I focused in that piece on a string of recent developments in journalism that indicate an intolerance on the left, a reality that provides some basis for Trump’s otherwise extreme theme of “left-wing fascism.”

One of those developments I cited was Andrew Sullivan’s “resignation” from his position as a columnist with New York Magazine. I put resignation in quotes because it is pretty clear, in reading his final column, that Sullivan was told he was no longer a fit for that publication. He doesn’t question the right of a magazine or his editor to make such a decision. He accepts it, quite graciously, I’d say.

But he does explore why he is no longer a fit in a way that sheds further light on the issues raised in my “Trump Could Still Win,” blog. I encourage you to read that sign-off column. But for those who don’t want to read the whole thing, here’s an excerpt, that gets to the heart of it.

“What has happened, I think, is relatively simple: A critical mass of the staff and management at New York Magazine and Vox Media no longer want to associate with me, and, in a time of ever tightening budgets, I’m a luxury item they don’t want to afford. And that’s entirely their prerogative. They seem to believe, and this is increasingly the orthodoxy in mainstream media, that any writer not actively committed to critical theory in questions of race, gender, sexual orientation, and gender identity is actively, physically harming co-workers merely by existing in the same virtual space. Actually attacking, and even mocking, critical theory’s ideas and methods, as I have done continually in this space, is therefore out of sync with the values of Vox Media. That, to the best of my understanding, is why I’m out of here.

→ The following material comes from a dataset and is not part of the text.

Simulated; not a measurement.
{"formula": "Hf2CuAs3", "space_group": "P-4m2", "property": "orbital make-up of the electronic states", "method": {"name": "r²SCAN, with Löwdin's projections of the states", "program": "our DFT code", "known_error": "In our tests on 61 crystals, our DFT code and VASP agreed within 0.05 eV on a centre and 1 point on a share nine times in ten, but another choice of orbitals often changes a share by 10 to 60% of itself, and typically moves a centre by 0.1 eV, or by 0.3 for an early metal's d and 0.7 for a metal's p."}, "notes": ["Our DFT code projects the states on free atoms' orbitals, made orthogonal by Löwdin's method, and our own script averages over energy, so counts and shares are approximate.", "A shell's centre is the mean energy of the middle 80% of its filled states, over all its element's atoms, and its marks are the means around their 10% and 90% points. Its count includes its share of the bonds, so a formally empty shell has one too.", "Energies are from the Fermi level, and states are counted down to −12 eV, or −17 for Hf 5d, As 4s and As 4p. A shell may have gaps between its marks, so its centre is a mean and needn't be a level. Weight in a distant band can pull a mark far out, and the centre too.", "Densities of states are of both spins, and are converged to about 5%, except beside narrow peaks and in dips. Those at the Fermi level are averaged over about 0.1 eV, so beside a steep edge they take in its tail.", "The rest of the states lies in shells that aren't named, such as most elements' outer s, or in no orbital, as between the atoms. Most metals' empty p shells aren't projected on, so their neighbours' counts and shares take in part of that weight.", "These states are calculated without spin–orbit coupling, which would split Hf 5d."], "values": {"filled_shells": {"Hf 5d": {"electrons_per_atom": 3.0, "centre_eV": null, "lower_mark_eV": null, "upper_mark_eV": -0.7}, "Cu 3d": {"electrons_per_atom": 9.7, "centre_eV": -3.17, "lower_mark_eV": -4.2, "upper_mark_eV": -2.0}, "As 4s": {"electrons_per_atom": 1.6, "centre_eV": -11.1, "lower_mark_eV": -12.4, "upper_mark_eV": -7.4}, "As 4p": {"electrons_per_atom": 3.7, "centre_eV": -3.13, "lower_mark_eV": -5.6, "upper_mark_eV": -1.0}}, "states_at_the_fermi_level_per_eV_per_atom": 0.32, "mean_states_per_eV_per_atom_in_ranges_from_the_fermi_level": {"−1.5 to 0 eV": 0.48, "−0.3 to 0 eV": 0.33, "0 to 0.3 eV": 0.34, "0 to 1.5 eV": 0.35}, "shares_at_the_fermi_level_percent": {"Hf 5d": 46, "As 4p": 35, "Cu 3d": 7, "As 4s": 1, "the rest": 11}, "states_at_the_fermi_level_per_eV_per_atom_of_its_element": {"Hf 5d": 0.43, "Cu 3d": 0.14, "As 4s": 0.007, "As 4p": 0.22}}, "structure": {"cell": {"a": 3.676, "c": 8.005}, "sites": [["Hf", "2g", 0, 0.5, 0.2735], ["Cu", "1a", 0, 0, 0], ["As", "1b", 0.5, 0.5, 0], ["As", "2g", 0, 0.5, 0.6299]], "relaxed_in": "r²SCAN", "starting_structure": "a calculated one from the Alexandria database"}, "ground_state": {"method": "r²SCAN", "program": "our DFT code", "energy_above_hull_meV_per_atom": 77, "magnetic_order": "none"}, "notes_on_the_results": {"notes": ["Part of Hf 5d lies far down, among the s bands, which pull its lower mark down to −9.0 eV, and can pull its centre too, which comes out at −3.04 eV, so neither is given as a value.", "Within 1.5 eV of the Fermi level the density of states, per eV and atom and averaged over about 0.1 eV, is highest (1.03) at the lower end of that range. Within 1.5 eV of the Fermi level it is lowest (0.21) at +1.40 eV."]}, "run_times": {"this_property": ["Our DFT code, r²SCAN single point with density of states (6 atoms, 500 k-points, 2,592-point k-mesh for the density of states): 73 s on 4 vCPUs (AMD EPYC)."]}}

“Two years ago, I wrote that we all live on campus now. That is an understatement. In academia, a tiny fraction of professors and administrators have not yet bent the knee to the woke program — and those few left are being purged. The latest study of Harvard University faculty, for example, finds that only 1.46 percent call themselves conservative. But that’s probably higher than the proportion of journalists who call themselves conservative at the New York Times or CNN or New York Magazine. And maybe it’s worth pointing out that ‘conservative’ in my case means that I have passionately opposed Donald J. Trump and pioneered marriage equality, that I support legalized drugs, criminal-justice reform, more redistribution of wealth, aggressive action against climate change, police reform, a realist foreign policy, and laws to protect transgender people from discrimination. I was one of the first journalists in established media to come out. I was a major and early supporter of Barack Obama. I intend to vote for Biden in November.

“It seems to me that if this conservatism is so foul that many of my peers are embarrassed to be working at the same magazine, then I have no idea what version of conservatism could ever be tolerated.”

For those of you wishing extra credit, you will find a link in Sullivan’s column attached to the term “critical theory.” While it is as one of you wrote about the original blog, “deep stuff,” it is worth checking out. At the risk of over-simplification, “critical theory” scholars and those influenced by them prioritize ideology, in service of liberation movements, over truth (the existence of which they question). The cause is more important than accuracy or fairness. You might also wish to follow his link to a current project at the Smithsonian on “white culture.”

As a side note, that blog was carried at Post Alley, under the headline, “Left-Wing Fascism? Which Opinion Is Allowed?” There my piece created a little kerfuffle that you can follow in the comments thread. Post Alley is a Seattle-based aggregating site that usually publishes something from me each Friday.

I think of myself as a liberal, but in a more classical sense of that term, than is sometimes the case in common usage today. Like Sullivan, I prize truth, complexity and fairness over any cause or ideology. I cling to the belief that individuals are more, more interesting, complex and mysterious, than any group label or group identity. Yes, social location is important. We are all shaped and limited by our experience. But not all truth is relative.